▶ **What to produce**:
Check each statement against the text about Guten-gutter, which comes before the material. Reply yes or no for each, and quote the words of the text that decide it.
1. The project is still being continued.
2. Guten-gutter is in the public domain.
3. The test script included with the distribution is called check.sh.

▶ **Document text**:
===

*** NOTE: Discontinued. *** This project is discontinued. The author now considers this to be a poor method. A superior method is to extract the text from HTML files instead. See the Anne of Green Garbles notes for more information.
Guten-gutter is a command-line filter for stripping the boilerplate off of text files from Project Gutenberg. I was using gutenizer for this purpose, but it has some shortcomings and there were several Project Gutenberg texts which it failed to properly strip, so I wrote this as a more robust replacement. It's also (like Project Gutenberg texts themselves) in the public domain.
If you want to get just the book's text out of a Project Gutenberg text file:
script/guten-gutter pg10662.txt > The_Night_Land.txt
If you want to do that to an entire collection of Project Gutenberg files:
mkdir cleaned
script/guten-gutter ../gutenberg/*.txt --output-dir=cleaned
To use Guten-gutter from any working directory, add the script
directory in
this repository to your PATH
. For example, you might add this line to your
.bashrc
:
export PATH=/path/to/this/repo/script:$PATH
An easy way to accomplish this is to dock Guten-gutter using shelf:
shelf_dockgh catseye/Guten-gutter
A small test script, test.sh, is included with this distribution.
Rewrite ProducedByProcessor as a StartSentinelProcessor (or otherwise have it ignore the end sentinel)
Make IllustrationProcessor handle multiple lines

===

▶ **Records provided**:
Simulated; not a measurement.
{"formula": "CoMn2SiO4", "space_group": "Cm", "property": "electronic permittivity and Born charges", "method": {"name": "HSE06 perturbation theory, with the ions held, on the structure from r²SCAN+U (U = 2.3 eV on Co and 1.7 eV on Mn), in its magnetic order", "program": "dft", "known_error": "In our tests of HSE06 on 15 magnetic insulators, beside four in which it gave no value or didn't finish, the electronic permittivity was typically 6% from the measured one, and no crystal's mean error was much over 10%, except in two compounds of Eu, whose values were 20 and 51% too high."}, "notes": ["The indices and the reflectance, at normal incidence, hold well below the gap and above the vibrations, and the polarisability is by Clausius and Mossotti's relation. A single permittivity is a mean over directions, and the single index and the reflectance follow from the mean electronic permittivity. The principal indices are listed lowest first, and the birefringence is their spread.", "Tensors have x along a and y in the plane of a and b, and a Born tensor is that of the atom at its site's listed position, with a row for each direction of the field. An element's sites are numbered in the structure's order.", "The structure's stability wasn't tested in HSE06.", "The remaining notes are on the crystal's structure and ground state.", "In our tests on oxides, the gap in r²SCAN with a U missed measured ones by 0.5 eV on average, and was about as often too wide as too narrow.", "r²SCAN+U can choose the wrong magnetic order, or give one to a crystal that really has none.", "With a U, an order of the d orbitals can distort a crystal far more than it really does."], "caution": "Some of these results are doubtful; see the notes after them.", "structure": {"cell": {"a": 7.141, "b": 6.861, "c": 5.102, "beta": 128.57}, "sites": [["Co", "2a", 0, 0, 0], ["Mn", "4b", 0.0754, 0.2159, 0.6561], ["Si", "2a", 0.5806, 0, 0.1504], ["O", "2a", 0.5943, 0, 0.4814], ["O", "2a", 0.8579, 0, 0.2771], ["O", "4b", 0.4464, 0.1927, 0.9133]], "relaxed_in": "r²SCAN+U (U = 2.3 eV on Co and 1.7 eV on Mn)", "starting_structure": "a calculated one from the Alexandria database"}, "values": {"electronic_permittivity": 5.01, "refractive_index": 2.24, "principal_refractive_indices": [2.129, 2.281, 2.3], "birefringence": 0.17, "reflectance_below_the_gap": 0.146, "electronic_polarisability_Å3_per_formula_unit": 13.3, "electronic_permittivity_tensor": [[5.27, 0, -0.13], [0, 5.2, 0], [-0.13, 0, 4.56]], "born_charges_e": [{"site": "Co", "mean": 0.51, "tensor": [[0.65, 0, 0], [0, 0.67, 0], [0, 0, 0.21]]}, {"site": "Mn", "mean": 2.26, "tensor": [[2.27, 0.29, -0.03], [0.29, 2.46, 0.12], [-0.15, -0.15, 2.04]]}, {"site": "Si", "mean": 3.38, "tensor": [[3.5, 0, 0.29], [0, 3.17, 0], [0.42, 0, 3.47]]}, {"site": "O1", "mean": -2.3, "tensor": [[-2.16, 0, 0.02], [0, -2.32, 0], [0.17, 0, -2.44]]}, {"site": "O2", "mean": -2.04, "tensor": [[-2.43, 0, -0.05], [0, -1.5, 0], [-0.05, 0, -2.2]]}, {"site": "O3", "mean": -2.03, "tensor": [[-2.05, -0.28, -0.1], [-0.42, -2.47, 0.51], [-0.12, 0.53, -1.56]]}]}, "ground_state": {"method": "r²SCAN+U", "program": "dft", "energy_above_hull_meV_per_atom": 372, "magnetic_order": "antiferromagnetic"}, "notes_on_the_results": {"notes": ["Where the gap without exact exchange is narrow or closed, as it is here, HSE06's electronic permittivity can be far off.", "The remaining notes are on the crystal's structure and ground state.", "The crystal's relaxation began in space group Fmm2 with 8 atoms in the primitive cell, and didn't keep that symmetry.", "The lowest calculated mixture of competing phases rests on the fitted energy of Co, with which that metal's compounds are usually off by 0.1 eV for each of its atoms, and seldom by over 0.3. Alloys and other metal-rich compounds of Co are left out in r²SCAN+U, and one of them might lower the mixture.", "The pattern of the opposed spins is in doubt, since the order that was lowest in rougher runs seems to lack a change of structure by which the ground state gained.", "Against the structure on which the magnetic orders were first compared, the lowest one's relaxation strains the crystal by up to 5.1% and shifts atoms by up to 0.46 Å."]}, "run_times": {"this_property": ["HSE06 single point (16 atoms, 48 k-points, spin-polarised): 6.5 min on 16 vCPUs (Intel Xeon).", "HSE06 DFPT permittivity and Born charges with their ground state (16 atoms, 48 k-points, further k-points of its own for the field's response, spin-polarised): 14 min on 32 vCPUs (Intel Xeon).", "Together these used 9.1 vCPU-hours."]}}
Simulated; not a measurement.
{"series": "S in place of Ti at the grain boundaries of TiSi2 (C54)", "what_changes": "the boundary", "about": "These values are gathered from the members' own records, and the series may have further members that aren't given here. A pair of members is compared in the methods that have both. The methods disagree on it if two put it in opposite orders, each by more than any stated margin, and it's otherwise too close to tell if one is within that margin. Signs are counted likewise. A percentage is null where the mean size is within the margin. Agreement between methods doesn't show that they're right.", "quantities": [{"quantity": "segregation energy, in eV: the guest's lowest form at the boundary less its lowest in the bulk, so negative where it's bound", "methods_and_checks": ["r²SCAN relaxations, from a learned potential's search, with the other methods as single points on those structures, scaled to their own lattices. They're at 0 K, with one guest in a small periodic cell. A guest is kept to its named sort of site, in the bulk too, though it may prefer another. In our tests on 6 cases in conducting compounds, twice the area moved the lowest segregation energy by 0.03 eV on average (3% of the mean size, and at most 0.05 eV), and the change in the work of separation by 0.02 eV on average (2% of the mean size, and at most 0.03 eV). Harder searches on other potentials found a form over 0.05 eV lower, in the bulk or at the boundary, in 1 of 20 random cases, and on the faces in 1 of 20. The wider cells were of NiAl, RuAl and TiN, the searches were in those, ZrN and TaN, and neither had a silicide or an antisite. Too few measurements could be compared to pass or fail our segregation energies in conducting compounds. Against the only one, a loosely measured free energy in NiAl, r²SCAN bound the guest too strongly, by 438% of the measured size."], "members": [{"member": "(011) twin boundary", "r²SCAN": -0.67, "PBEsol": -0.76, "RPBE": -0.65}, {"member": "(101) twin boundary", "r²SCAN": -0.4, "PBEsol": -0.37, "RPBE": -0.37}, {"member": "(131) twin boundary", "r²SCAN": -0.79, "PBEsol": -0.99, "RPBE": -0.8}, {"member": "(113) twin boundary", "r²SCAN": -2.29, "PBEsol": -2.24, "RPBE": -2.07}], "agreement": {"margin": 0.05, "all methods": {"on_each_member's_sign": {"agree": 4, "disagree": 0}, "on_each_pair's_order": {"agree": 6, "disagree": 0}}, "PBEsol against r²SCAN": {"on_each_member's_sign": {"agree": 4, "disagree": 0}, "on_each_pair's_order": {"agree": 6, "disagree": 0}, "mean_difference": -0.0525, "mean_absolute_difference_as_percent_of_the_mean_size": 8.9, "mean_absolute_difference_in_changes_between_members_as_percent_of_their_mean_size": 15.0}, "RPBE against r²SCAN": {"on_each_member's_sign": {"agree": 4, "disagree": 0}, "on_each_pair's_order": {"agree": 6, "disagree": 0}, "mean_difference": 0.065, "mean_absolute_difference_as_percent_of_the_mean_size": 6.7, "mean_absolute_difference_in_changes_between_members_as_percent_of_their_mean_size": 12.1}}}, {"quantity": "change in the ideal work of separation, in eV for each guest, when the boundary is parted into two free faces, with the guest in its lowest form on or just under either face", "methods_and_checks": ["r²SCAN relaxations, from a learned potential's search, with the other methods as single points on those structures, scaled to their own lattices. They're at 0 K, with one guest in a small periodic cell. A guest is kept to its named sort of site, in the bulk too, though it may prefer another. In our tests on 6 cases in conducting compounds, twice the area moved the lowest segregation energy by 0.03 eV on average (3% of the mean size, and at most 0.05 eV), and the change in the work of separation by 0.02 eV on average (2% of the mean size, and at most 0.03 eV). Harder searches on other potentials found a form over 0.05 eV lower, in the bulk or at the boundary, in 1 of 20 random cases, and on the faces in 1 of 20. The wider cells were of NiAl, RuAl and TiN, the searches were in those, ZrN and TaN, and neither had a silicide or an antisite. Too few measurements could be compared to pass or fail our changes to cohesion in conducting compounds. r²SCAN had the right sign for 0 of 2 guests that mechanical tests find to strengthen NiAl's boundaries, or for 2 of 2 with the guest left where the cut finds it. No other compound was checked."], "members": [{"member": "(011) twin boundary", "note": "Relaxed again without the guest, the host of the lowest form on the faces ends in another form, 0.18 eV below the clean parted cell in r²SCAN. The guest's energies there count from that host. If it takes that form only once the guest has gone, they're too high by as much.", "r²SCAN": -3.51, "PBEsol": -2.99, "RPBE": -3.33}, {"member": "(101) twin boundary", "note": "The host's moves on the faces count from a stored cell, which moves by up to 0.6 Å with no guest. In r²SCAN, on the faces, the cell without the guest is magnetic, which may be an artefact.", "r²SCAN": -4.52, "PBEsol": -4.07, "RPBE": -4.24}, {"member": "(131) twin boundary", "r²SCAN": -3.6, "PBEsol": -3.1, "RPBE": -3.36}, {"member": "(113) twin boundary", "note": "In r²SCAN the parted cell without a guest has another form that is 0.10 J/m² lower, or 4% of the clean work of separation. So its faces are metastable, and the value of a guest that disturbs them is unsure by up to about 0.4 eV.", "r²SCAN": -2.55, "PBEsol": -2.59, "RPBE": -2.61}], "agreement": {"margin": 0.05, "all methods": {"on_each_member's_sign": {"agree": 4, "disagree": 0}, "on_each_pair's_order": {"agree": 5, "disagree": 0, "too_close_to_tell": 1}}, "PBEsol against r²SCAN": {"on_each_member's_sign": {"agree": 4, "disagree": 0}, "on_each_pair's_order": {"agree": 6, "disagree": 0}, "mean_difference": 0.357, "mean_absolute_difference_as_percent_of_the_mean_size": 10.6, "mean_absolute_difference_in_changes_between_members_as_percent_of_their_mean_size": 28.8}, "RPBE against r²SCAN": {"on_each_member's_sign": {"agree": 4, "disagree": 0}, "on_each_pair's_order": {"agree": 5, "disagree": 0, "too_close_to_tell": 1}, "mean_difference": 0.16, "mean_absolute_difference_as_percent_of_the_mean_size": 5.4, "mean_absolute_difference_in_changes_between_members_as_percent_of_their_mean_size": 18.0}}}]}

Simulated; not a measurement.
{"formula": "Mn2Pd5Pt2", "space_group": "P-1", "property": "relaxed structure and formation energy", "method": {"name": "r²SCAN", "program": "dft", "known_error": "On magnetic metals in our tests, it missed measured formation enthalpies by 0.08 eV per atom and volumes by 2% on average. Its competing phases and elements may have used any of our builds. Put on one zero, their energies agreed within 0.13 meV per atom in nine of ten, but about one magnetic run in fifty ended in another state."}, "notes": ["A learned potential took the relaxation's first steps, and DFT finished it. No distortion of lower symmetry was looked for, except any that an order of spins or orbitals brings, so the crystal may be unstable against one.", "The values with spin–orbit coupling rest on a further run, with no atom moved and the spins started along c. All the others leave it out.", "The hull is built from a list of measured and predicted phases of these elements, in the same method. Most of those were relaxed by a learned potential and then loosely by DFT, which in a few left the potential's cell as it was.", "In our tests the cohesive energies of 22 transition metals missed by 0.4 eV per atom on average, and a compound carries its elements' errors in proportion.", "The states at the Fermi level are averaged over about 0.1 eV.", "A label such as Pd1 counts that element's sites, in the structure's order.", "The formation energy is relative to antiferromagnetic δ-Mn (lower in r²SCAN than its usual form), fcc Pd (ferromagnetic in r²SCAN, unlike the real metal; the moments lower that metal by about 10 meV per Pd atom) and fcc Pt.", "Our list of phases has no other structure of this formula, so none was compared.", "r²SCAN can give a metal moments that are too large, or that the real one lacks, and can choose the wrong order."], "structure": {"cell": {"a": 4.771, "b": 4.823, "c": 6.137, "alpha": 83.43, "beta": 75.33, "gamma": 80.13}, "sites": [["Mn", "2i", 0.1238, 0.215, 0.5588], ["Pd", "1a", 0, 0, 0], ["Pd", "2i", 0.2228, 0.4489, 0.1154], ["Pd", "2i", 0.4392, 0.8942, 0.2265], ["Pt", "2i", 0.3202, 0.6658, 0.6615]], "relaxed_in": "r²SCAN", "before_relaxation": {"source": "a calculated one from the Alexandria database", "space_group": "P-1", "cell": {"a": 4.805, "b": 4.872, "c": 6.162, "alpha": 83.43, "beta": 75.37, "gamma": 79.69}, "sites": [["Mn", "2i", 0.1238, 0.2193, 0.5588], ["Pd", "1a", 0, 0, 0], ["Pd", "2i", 0.2235, 0.4488, 0.116], ["Pd", "2i", 0.4379, 0.8957, 0.2282], ["Pt", "2i", 0.3179, 0.6669, 0.6611]]}}, "values": {"formation_energy_eV_per_atom": -0.345, "energy_above_hull_meV_per_atom": 30, "cohesive_energy_eV_per_atom": 4.6, "band_gap_eV": 0.0, "states_at_fermi_level_per_eV_per_atom": 0.81, "unenhanced_sommerfeld_coefficient_mJ_per_K2_per_mol_of_atoms": 1.9, "density_g_per_cm3": 12.77, "volume_Å3_per_atom": 14.91, "magnetic_order": "antiferromagnetic", "kind_of_order_is_decided_in_this_method": true, "net_moment_μB_per_formula_unit": 0.0, "formation_energy_with_spin_orbit_eV_per_atom": -0.337, "band_gap_with_spin_orbit_eV": 0.0, "states_at_fermi_level_with_spin_orbit_per_eV_per_atom": 0.82, "dimensions_of_bonding": 3, "is_polar": false, "nearest_neighbours_Å": {"Mn–Pd": 2.68, "Mn–Pt": 2.7, "Pd–Pt": 2.72}, "neighbours": {"Mn": "6 Pd at 2.68 to 2.79 Å, 4 Pt at 2.70 to 2.78 Å and 2 Mn at 2.80 and 2.89 Å [cuboctahedron]", "Pd1": "2 Mn at 2.74 Å, 8 Pd at 2.74 to 2.80 Å and 2 Pt at 2.75 Å [cuboctahedron]", "Pd2": "3 Pt (1 at 2.72, 1 at 2.80 and 1 at 2.81 Å), 2 Mn at 2.74 and 2.78 Å and 7 Pd at 2.76 to 2.81 Å [cuboctahedron]", "Pd3": "3 Mn (1 at 2.68, 1 at 2.69 and 1 at 2.79 Å), 3 Pt (1 at 2.73, 1 at 2.80 and 1 at 2.83 Å) and 6 Pd at 2.74 to 2.81 Å [cuboctahedron]", "Pt": "4 Mn at 2.70 to 2.78 Å, 7 Pd at 2.72 to 2.83 Å and 1 Pt at 2.74 Å [cuboctahedron]"}, "lowest_mixture_of_other_formulas": [{"formula": "MnPdPt2", "space_group": "P4/mmm", "share_of_atoms": 0.444, "formation_energy_eV_per_atom": -0.466, "structure_is_from": "Alexandria"}, {"formula": "Mn3Pd11", "space_group": "Cmmm", "share_of_atoms": 0.389, "formation_energy_eV_per_atom": -0.321, "structure_is_from": "our own calculations"}, {"formula": "MnPd5", "space_group": "Cmmm", "share_of_atoms": 0.167, "formation_energy_eV_per_atom": -0.261, "structure_is_by_analogy": true}], "energy_above_that_mixture_meV_per_atom": 30}, "run_times": {"relaxation_and_ground_state": ["The learned potential PET-OMat, first guess at the structure, which DFT may not use (9 atoms): 7 s on 4 vCPUs (AMD EPYC).", "r²SCAN single point (9 atoms, 75 k-points, spin-polarised): 20 s on 4 vCPUs (AMD EPYC).", "r²SCAN single point, 26 runs (spin-polarised): from 13 s (9 atoms, 280 k-points, light settings) to 71 s (18 atoms, 336 k-points) on 16 vCPUs (AMD EPYC), summing to 11 min.", "r²SCAN relaxation, 3 runs (spin-polarised, 5 steps): from 32 s (9 atoms, 300 k-points) to 1.8 min (18 atoms, 336 k-points) on 16 vCPUs (AMD EPYC), summing to 3.4 min.", "r²SCAN single point with band energies, 2 runs (18 atoms, 336 k-points, bands at 240 k-points, spin-polarised): 2.0 to 2.2 min each on 16 vCPUs (AMD EPYC).", "r²SCAN single point with density of states (18 atoms, 75 k-points, 600-point k-mesh for the density of states, spin-polarised): 67 s on 16 vCPUs (AMD EPYC).", "r²SCAN+SOC single point with density of states (18 atoms, 75 k-points, 600-point k-mesh for the density of states): 4.1 min on 16 vCPUs (AMD EPYC).", "Together these used 6.5 vCPU-hours."]}}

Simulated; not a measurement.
{"formula": "C12H11CdCl2N5O3", "space_group": "P-1", "property": "orbital make-up of the electronic states", "method": {"name": "r²SCAN+rVV10, with Löwdin's projections of the states", "program": "our DFT code", "known_error": "In our tests on 61 crystals, our DFT code and VASP agreed within 0.05 eV on a centre and 1 point on a share nine times in ten, but another choice of orbitals often changes a share by 10 to 60% of itself, and typically moves a centre by 0.1 eV, or by 0.3 for an early metal's d and 0.7 for a metal's p."}, "notes": ["Our DFT code projects the states on free atoms' orbitals, made orthogonal by Löwdin's method, and our own script averages over energy, so counts and shares are approximate.", "A shell's centre is the mean energy of the middle 80% of its filled states, over all its element's atoms, and its marks are the means around their 10% and 90% points. Its count includes its share of the bonds, so a formally empty shell has one too.", "In our tests against measurement (in arXiv:1505.05245 and arXiv:2007.11150), r²SCAN put the d states of Zn and Cd 1.6 to 3.2 eV too high.", "Energies are from the valence-band top, and states are counted down to −12 eV, or −17 for Cd 4d. A shell may have gaps between its marks, so its centre is a mean and needn't be a level. Weight in a distant band can pull a mark far out, and the centre too.", "The shares of the highest filled and the lowest empty state are means over any states that are degenerate with them. Those within 0.3 eV can differ, since a flatter band nearby can outweigh that state.", "The rest of the states lies in shells that aren't named, such as most elements' outer s, or in no orbital, as between the atoms. Most metals' empty p shells aren't projected on, so their neighbours' counts and shares take in part of that weight.", "The remaining notes are on the crystal's structure and ground state.", "The gap in r²SCAN+rVV10 is typically 20 to 30% too narrow, by our tests."], "caution": "Some of these results are doubtful; see the notes after them.", "structure": {"cell": {"a": 7.153, "b": 9.149, "c": 11.325, "alpha": 82.58, "beta": 90.02, "gamma": 88.43}, "sites": [["Cd", "2i", 0.2498, 0.4171, 0.4957], ["C", "2i", 0.0755, -0.0003, 0.7284], ["C", "2i", 0.1076, 0.144, 0.6801], ["C", "2i", 0.1283, 0.8873, 0.6631], ["C", "2i", 0.2132, 0.9217, 0.5531], ["C", "2i", 0.2231, 0.5755, 0.076], ["C", "2i", 0.2272, 0.4652, 0.0018], ["C", "2i", 0.2421, 0.0693, 0.511], ["C", "2i", 0.3167, 0.5173, 0.8956], ["C", "2i", 0.3318, 0.8314, 0.0662], ["C", "2i", 0.3369, 0.1101, 0.3976], ["C", "2i", 0.367, 0.6598, 0.9068], ["C", "2i", 0.4713, 0.7624, 0.8233], ["O", "2i", 0.0862, 0.2894, 0.1288], ["O", "2i", 0.1642, 0.2381, 0.9527], ["O", "2i", 0.5039, 0.8901, 0.8353], ["N", "2i", 0.1548, 0.3224, 0.0296], ["N", "2i", 0.1873, 0.1776, 0.5743], ["N", "2i", 0.3072, 0.6928, 0.0175], ["N", "2i", 0.3727, 0.2472, 0.3692], ["N", "2i", 0.4676, 0.3042, 0.2734], ["H", "2i", 0.0103, 0.9755, 0.8147], ["H", "2i", 0.0692, 0.2366, 0.7268], ["H", "2i", 0.1026, 0.7737, 0.6969], ["H", "2i", 0.1651, 0.5759, 0.164], ["H", "2i", 0.2569, 0.836, 0.5002], ["H", "2i", 0.2589, 0.9215, 0.0109], ["H", "2i", 0.2756, 0.8182, 0.156], ["H", "2i", 0.3383, 0.4559, 0.8215], ["H", "2i", 0.3775, 0.0249, 0.3436], ["H", "2i", 0.4796, 0.8558, 0.0693], ["H", "2i", 0.4841, 0.4142, 0.2739], ["Cl", "2i", 0.0463, 0.5256, 0.648], ["Cl", "2i", 0.433, 0.6217, 0.3687]], "relaxed_in": "r²SCAN+rVV10", "starting_structure": "a measured one from the Crystallography Open Database"}, "values": {"filled_shells": {"Cd 4d": {"electrons_per_atom": 10.0, "centre_eV": -6.86, "lower_mark_eV": -7.2, "upper_mark_eV": -5.9}, "C 2p": {"electrons_per_atom": 2.7, "centre_eV": -5.13, "lower_mark_eV": -9.6, "upper_mark_eV": -1.1}, "O 2p": {"electrons_per_atom": 4.5, "centre_eV": -3.3, "lower_mark_eV": -8.0, "upper_mark_eV": -0.9}, "N 2p": {"electrons_per_atom": 3.0, "centre_eV": -5.51, "lower_mark_eV": -9.7, "upper_mark_eV": -1.0}, "H 1s": {"electrons_per_atom": 0.7, "centre_eV": -6.12, "lower_mark_eV": -10.3, "upper_mark_eV": -3.3}, "Cl 3p": {"electrons_per_atom": 5.7, "centre_eV": -1.82, "lower_mark_eV": -3.5, "upper_mark_eV": -0.9}}, "shares_within_0.3_eV_of_the_valence_band_top_percent": {"C 2p": 70, "N 2p": 24, "O 2p": 5, "Cl 3p": 1, "the rest": 1}, "shares_within_0.3_eV_of_the_conduction_band_bottom_percent": {"O 2p": 38, "N 2p": 29, "C 2p": 29, "the rest": 3}, "shares_of_the_highest_filled_state_percent": {"C 2p": 77, "N 2p": 16, "O 2p": 5, "Cl 3p": 1, "the rest": 1}, "shares_of_the_lowest_empty_state_percent": {"O 2p": 44, "N 2p": 28, "C 2p": 23, "H 1s": 1, "the rest": 3}}, "ground_state": {"method": "r²SCAN+rVV10", "program": "our DFT code", "energy_above_hull_meV_per_atom": 327, "magnetic_order": "none"}, "notes_on_the_results": {"notes": ["What a shell has below the lowest energy that is counted, as in the 2s bands of N, O and F, is left out, so its count can be short. That limit may run through a band here, so the marks and centres of H 1s may depend on it.", "The remaining notes are on the crystal's structure and ground state.", "Its volume ends 6% smaller than in the measured structure from which it began. The calculation leaves out thermal and zero-point expansion."]}, "run_times": {"this_property": ["Our DFT code, r²SCAN+rVV10 single point with density of states (68 atoms, 36 k-points, 240-point k-mesh for the density of states): 3.2 min on 16 vCPUs (AMD EPYC)."]}}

===

▶ **Answer**:
1. No: "This project is discontinued."
2. Yes: "It's also (like Project Gutenberg texts themselves) in the public domain."
3. No: "A small test script, test.sh, is included with this distribution."